In “The Heart Is a Shifting Sea,” Flock seeks to understand the evolution of Indian marriages.... What unfolds is a book that truly is impossible to put down.... A book that would have merited wide readership as a narrative of three marriages struggles to capture the nuances of a country in transition. Flock strives to meet the challenge by layering in historical detail. But facts sometimes get the better of her.
—Washington Post
This intimate portrait illuminates how the marriages fluctuate between stability and dissolution. Infidelity, infertility, isolation and illness threaten the very foundations of these unions, and unfulfilled goals and dashed dreams exacerbate the tensions. The couples struggle, at times mightily, to honor their vows. Their honesty and authenticity speak volumes about how much they trusted Flock with their stories. Among the book's many strengths, Flock abstains from generalizing about India or Indian marriages. Instead, she nimbly captures the interiority of her subjects.
—Minneapolis Star Tribune
In the mode of Katherine Boo and Adrian Nicole LeBlanc, Flock absents herself from the narrative, allowing us to enter the lives of her subjects and witness moments of almost unbearable intimacy.... A small armada of books have explored the aspirations of India's booming middle class, including the excellent “The Beautiful and the Damned” by Siddhartha Deb and “The End of Karma” by Somini Sengupta, a reporter at The Times. What distinguishes Flock's take is her interest in and access to the inner lives of married women who face particular constraints...
—New York Times
Like Katharine Boo — who synthesized hours of research into a cinematic account of slum life in “Behind the Beautiful Forevers” — Flock writes about her subjects with omniscient authority.
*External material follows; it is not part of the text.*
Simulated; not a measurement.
{"formula": "CuVF6", "space_group": "I4/mmm", "property": "phonon spectrum", "method": {"name": "harmonic phonons by finite displacements in r²SCAN", "program": "Our DFT code for the forces and phonopy 4.13 for the interpolation, with our own scripts for the force constants and sums", "known_error": "In our tests of r²SCAN, 11 of 136 crystals with a measured structure had an imaginary mode, and in 7 crystals whose lowest mode was at 20i to 73i cm⁻¹, VASP's lay within 9 cm⁻¹ of it."}, "notes": ["The force constants are from frozen waves at 4 distinct wavevectors, on a superlattice that is at least 10 Å across.", "The zone's boundary is listed only where a wave doubles the cell.", "The dispersion's lines are in the reciprocal axes of the conventional cell, and run from Γ up to the wave that doubles the primitive cell. A point with * is interpolated, which is least sure for the lowest branches, and can make a real mode imaginary. Without the LO–TO splitting, its longitudinal modes may be too low at ζ = 0, and any interpolated point is less sure.", "A negative frequency is an imaginary one.", "Wavevectors q are in the reciprocal axes of the conventional cell.", "The remaining notes are on the crystal's structure and ground state.", "r²SCAN can choose the wrong magnetic order, or give one to a crystal that really has none."], "caution": "Some of these results are doubtful; see the notes after them.", "structure": {"cell": {"a": 5.342, "c": 8.092}, "sites": [["Cu", "2a", 0, 0, 0], ["V", "2b", 0, 0, 0.5], ["F", "4e", 0, 0, 0.2805], ["F", "8h", 0.2509, 0.2509, 0]], "relaxed_in": "r²SCAN", "starting_structure": "a calculated one from the Open Quantum Materials Database"}, "values": {"has_imaginary_modes": true, "most_imaginary_frequency_cm-1": -77, "most_imaginary_at": "Γ", "highest_frequency_cm-1": 727, "optical_frequencies_at_gamma_cm-1": [-77, -55, -55, 134, 151, 151, 160, 234, 234, 263, 263, 265, 280, 378, 378, 466, 517, 553, 553, 649, 659], "frequencies_at_zone_boundary_cm-1": {"q = (0, 0, 1)": [-77, 43, 43, 81, 81, 106, 137, 163, 167, 167, 232, 232, 243, 243, 267, 282, 386, 386, 466, 554, 554, 592, 627, 687], "q = (1/2, 1/2, 0)": [-54, 69, 82, 92, 115, 118, 166, 168, 169, 185, 187, 209, 211, 243, 265, 272, 390, 406, 489, 554, 558, 595, 636, 661], "q = (1/2, 0, 1/2)": [50, 66, 74, 103, 111, 126, 137, 155, 164, 210, 217, 245, 256, 259, 269, 275, 307, 344, 453, 544, 560, 595, 648, 727]}, "dispersion_cm-1": {"(ζ, 0, 0)": {"ζ = 0": [-77, -55, -55, 0, 0, 0, 134, 151, 151, 160, 234, 234, 263, 263, 265, 280, 378, 378, 465, 517, 553, 553, 649, 659], "ζ = 1/4*": [-39, -28, 25, 51, 79, 114, 136, 147, 159, 165, 235, 251, 253, 261, 263, 282, 344, 357, 460, 521, 557, 583, 655, 681], "ζ = 1/2*": [46, 62, 92, 109, 111, 132, 133, 152, 158, 210, 217, 247, 255, 256, 270, 286, 305, 343, 454, 523, 560, 628, 668, 693], "ζ = 3/4*": [23, 74, 75, 90, 119, 122, 127, 158, 160, 170, 231, 246, 247, 247, 254, 285, 352, 367, 463, 530, 556, 635, 648, 681], "ζ = 1": [-77, 43, 43, 81, 81, 106, 137, 163, 167, 167, 232, 232, 243, 243, 267, 282, 386, 386, 466, 554, 554, 592, 627, 687]}, "(ζ, ζ, 0)": {"ζ = 0": [-77, -55, -55, 0, 0, 0, 134, 151, 151, 160, 234, 234, 263, 263, 265, 280, 378, 378, 465, 517, 553, 553, 649, 659], "ζ = 1/8*": [-55, -49, -36, 36, 46, 92, 135, 152, 155, 159, 231, 246, 259, 262, 264, 280, 345, 383, 463, 519, 554, 569, 652, 670], "ζ = 1/4*": [-54, 54, 60, 76, 84, 132, 141, 155, 163, 172, 221, 244, 246, 257, 264, 279, 323, 390, 469, 522, 556, 592, 657, 679], "ζ = 3/8*": [-54, 66, 80, 89, 123, 137, 139, 161, 175, 177, 202, 210, 224, 249, 265, 275, 376, 391, 486, 534, 555, 598, 660, 660], "ζ = 1/2": [-54, 69, 82, 92, 115, 118, 166, 168, 169, 185, 187, 209, 211, 243, 265, 272, 390, 406, 489, 554, 558, 595, 636, 661]}, "(0, 0, ζ)": {"ζ = 0": [-77, -55, -55, 0, 0, 0, 134, 151, 151, 160, 234, 234, 263, 263, 265, 280, 378, 378, 465, 517, 553, 553, 649, 659], "ζ = 1/4*": [-77, -43, -43, -6, -6, 40, 139, 154, 154, 160, 234, 234, 260, 260, 265, 275, 380, 380, 466, 526, 553, 553, 631, 680], "ζ = 1/2*": [-77, 16, 16, 37, 37, 82, 135, 160, 160, 161, 234, 234, 253, 253, 266, 273, 383, 383, 466, 550, 553, 553, 622, 695], "ζ = 3/4*": [-77, 35, 35, 70, 70, 111, 126, 163, 165, 165, 233, 233, 246, 246, 266, 278, 385, 385, 466, 553, 553, 579, 624, 693], "ζ = 1": [-77, 43, 43, 81, 81, 106, 137, 163, 167, 167, 232, 232, 243, 243, 267, 282, 386, 386, 466, 554, 554, 592, 627, 687]}}, "density_of_states": {"bin_width_cm-1": 40, "percent_of_modes": [2, 9, 8, 11, 9, 8, 16, 2, 3, 4, 0, 4, 1, 8, 2, 4, 3, 3, 0], "percent_imaginary": 2.5}, "mean_frequency_cm-1": null, "zero_point_energy_meV_per_atom": null, "vibrational_entropy_J_per_K_mol_atoms": null, "isochoric_heat_capacity_J_per_K_mol_atoms": null}, "ground_state": {"method": "r²SCAN", "program": "our DFT code", "energy_above_hull_meV_per_atom": 33, "magnetic_order": "antiferromagnetic"}, "notes_on_the_results": {"notes": ["With so small a gap the electrons are smeared by 0.15 eV, as a metal's are, which can put some of them across it.", "The band gap in r²SCAN is too small for Born charges, so the LO–TO splitting is left out near Γ, and the top of each band of modes may be too low. So may the highest frequency, and any gap between the bands may be too wide or not be real.", "There are imaginary modes at 3 of the 4 wavevectors that were calculated. The lowest calculated mode is 77i cm⁻¹ at Γ. It has 100% of its kinetic energy on F, and moves the atoms mostly perpendicular to c. F moves furthest. So the crystal would distort at 0 K, unless zero-point motion prevents it. Heat can make such a structure stable, which harmonic phonons can't show.", "The sums over the modes don't count as values, since they need every mode to be real. With every imaginary mode, which is 2.5% of all, taken as a real one of the same size, the sums over the zone give a mean frequency of 284 cm⁻¹, a zero-point energy of 52.9 meV per atom, and at 298 K an entropy of 26.6 and a heat capacity of 20.6 J/(K·mol of atoms). The lowest gap in the spectrum runs from 286 to 305 cm⁻¹.", "The forces are those of its calculated antiferromagnetic order at 0 K.", "The remaining notes are on the crystal's structure and ground state.", "The crystal's relaxation began in space group Fm-3m with 8 atoms in the primitive cell, and didn't keep that symmetry.", "The crystal lies 33 meV per atom above another structure of this formula, one from OQMD in space group P-1.", "Without a U, the gap in r²SCAN of a compound with moments on an open d shell can be several times too narrow."]}, "run_times": {"this_property": ["Our DFT code, r²SCAN single point, 25 runs (spin-polarised): from 27 s (16 atoms, 500 k-points) to 5.0 min (32 atoms, 250 k-points) on 16 vCPUs, summing to 47 min.", "phonopy, phonon spectrum and thermal properties from given force constants (8 atoms): 1 s on 4 vCPUs (Intel Xeon).", "phonopy, phonon density of states from given force constants (8 atoms): 1 s on 4 vCPUs (Intel Xeon).", "phonopy, phonon dispersion from given force constants (8 atoms): 1 s on 4 vCPUs (Intel Xeon).", "Together these used 13 vCPU-hours."]}}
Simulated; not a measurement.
{"formula": "Zn3SeS2", "space_group": "Cc", "property": "point defect", "of": {"defect": "Se on S's site", "site": ["S", "4a", 0.3857, 0.2524, 0.6301]}, "method": {"name": "HSE06 supercell at one k-point, with the atoms held where r²SCAN left them after a search in PBEsol, and corrected for its size", "program": "VASP 6.6.1, with our DFT code for the band gap and the permittivities, and pydefect 0.10.1 for the correction", "known_error": "This sort of defect wasn't checked systematically, but donors' levels deeper than 0.1 eV were 0.3 eV from measured ones on average, and anion vacancies' 0.5 eV."}, "notes": ["VASP then ran HSE06 on one of the defect's structures and on the perfect cell, with the atoms held. Those are the states that were stable in r²SCAN or might become so, and the hybrid hasn't tested any other charge. The valence-band top is the perfect cell's highest level, moved by r²SCAN's step from its k-point to the true top, and the gap of 3.0 eV is HSE06's by our DFT code.", "An electron that might trap itself beside it wasn't sought. Only the nearest neighbours are listed, so longer bonds may be left out.", "The remaining notes are on the crystal's structure and ground state.", "The gap in r²SCAN is typically 20 to 30% too narrow, by our tests."], "caution": "Some of these results are doubtful; see the notes after them.", "values": {"host_band_gap_eV": 2.98, "stable_charges": [0], "transition_levels": []}, "structure": {"cell": {"a": 6.712, "b": 11.63, "c": 6.71, "beta": 109.46}, "sites": [["Zn", "4a", 0, 0.0828, 0], ["Zn", "4a", 0.0152, 0.2437, 0.5009], ["Zn", "4a", 0.0183, 0.4102, 0.0132], ["Se", "4a", 0.386, 0.0848, 0.1288], ["S", "4a", 0.3857, 0.2524, 0.6301], ["S", "4a", 0.3865, 0.417, 0.1297]], "relaxed_in": "r²SCAN", "starting_structure": "a calculated one from the Alexandria database"}, "ground_state": {"method": "r²SCAN", "program": "our DFT code", "energy_above_hull_meV_per_atom": 6, "magnetic_order": "none"}, "notes_on_the_results": {"notes": ["Charges from +2 to −2 were calculated, in a supercell of 48 atoms whose images lie 10.3 Å apart. There, at one mean-value k-point, away from Γ, VASP relaxed 17 defect structures with PBEsol, and then, with r²SCAN, the best at each charge that the defect held. A relaxation stops, often at its first step in the second functional, once it is predicted to gain under 4 meV more in the first or 8 meV in the second, and that gain is counted. One that runs out of steps may have up to 50 meV left. The size correction (after Kumagai and Oba) uses a static permittivity of 8.9. Of two sites it is on the one that is lowest at a charge of 0, by 0.00 eV in PBEsol. Its other charges were started only there, and on another site its levels may differ.", "The defect is neutral at every Fermi level, with no level found in the gap. No positive state was found to be stable in the gap. No negative state was found to be stable in the gap.", "Counting from the valence-band top, the study from r²SCAN's energies, in the same gap, has no level in the gap.", "At a charge of 0, it has 4 Zn at 2.43 Å, where S had 4 Zn at 2.34 Å.", "HSE06 often makes so wide a gap too narrow, by a few tenths of an eV or, in the widest, by over 2 eV, so levels may lie further from one edge or both than is given, and one just inside the true gap may be missed."]}, "run_times": {"this_property": ["Our DFT code, r²SCAN single point (12 atoms, 36 k-points): 7 s on 4 vCPUs (Intel Xeon 6975P-C).", "Our DFT code, HSE06 single point with band energies (12 atoms, 36 k-points, bands at 1 k-point): 80 s on 16 vCPUs (AMD EPYC).", "Our DFT code, r²SCAN single point with band energies (12 atoms, 100 k-points, bands at 4 k-points): 27 s on 4 vCPUs (AMD EPYC).", "Our DFT code, r²SCAN DFPT Γ-point phonons, permittivity and Born charges with their ground state (12 atoms, 4×4×4 k-mesh, further k-points of its own for the field's response): 79 s on 16 vCPUs (AMD EPYC).", "pydefect, finite-size charge corrections, 14 runs: 2 to 3 s each on 4 vCPUs (Intel Xeon), summing to 29 s.", "Its runs, timed or not, include those on the perfect crystal, and the semilocal search for the defect's structures."]}}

But unlike Boo, who was working across formidable economic and linguistic barriers, Flock has embedded herself among educated, English-speaking, middle-class Indians. Flock's subjects read novels by Chimamanda Adichie and Jeffrey Eugenides, and watch “Friends” reruns.... Flock strives mightily to avoid cliché, with mixed success.... Still, on balance, Flock is a careful, diplomatic interpreter of modern Indian life. Distilling large swaths of culture and history into brief, well-deployed asides, she keeps her focus on the couples themselves. It's a good strategy. What's extraordinary about “The Heart Is a Shifting Sea” is the apparent ease with which Flock has unlocked these marriages.... “The Heart Is a Shifting Sea” is a sober portrait of middle-class yearning — an earnest inquiry into what it is one might reasonably dream of finding in marriage.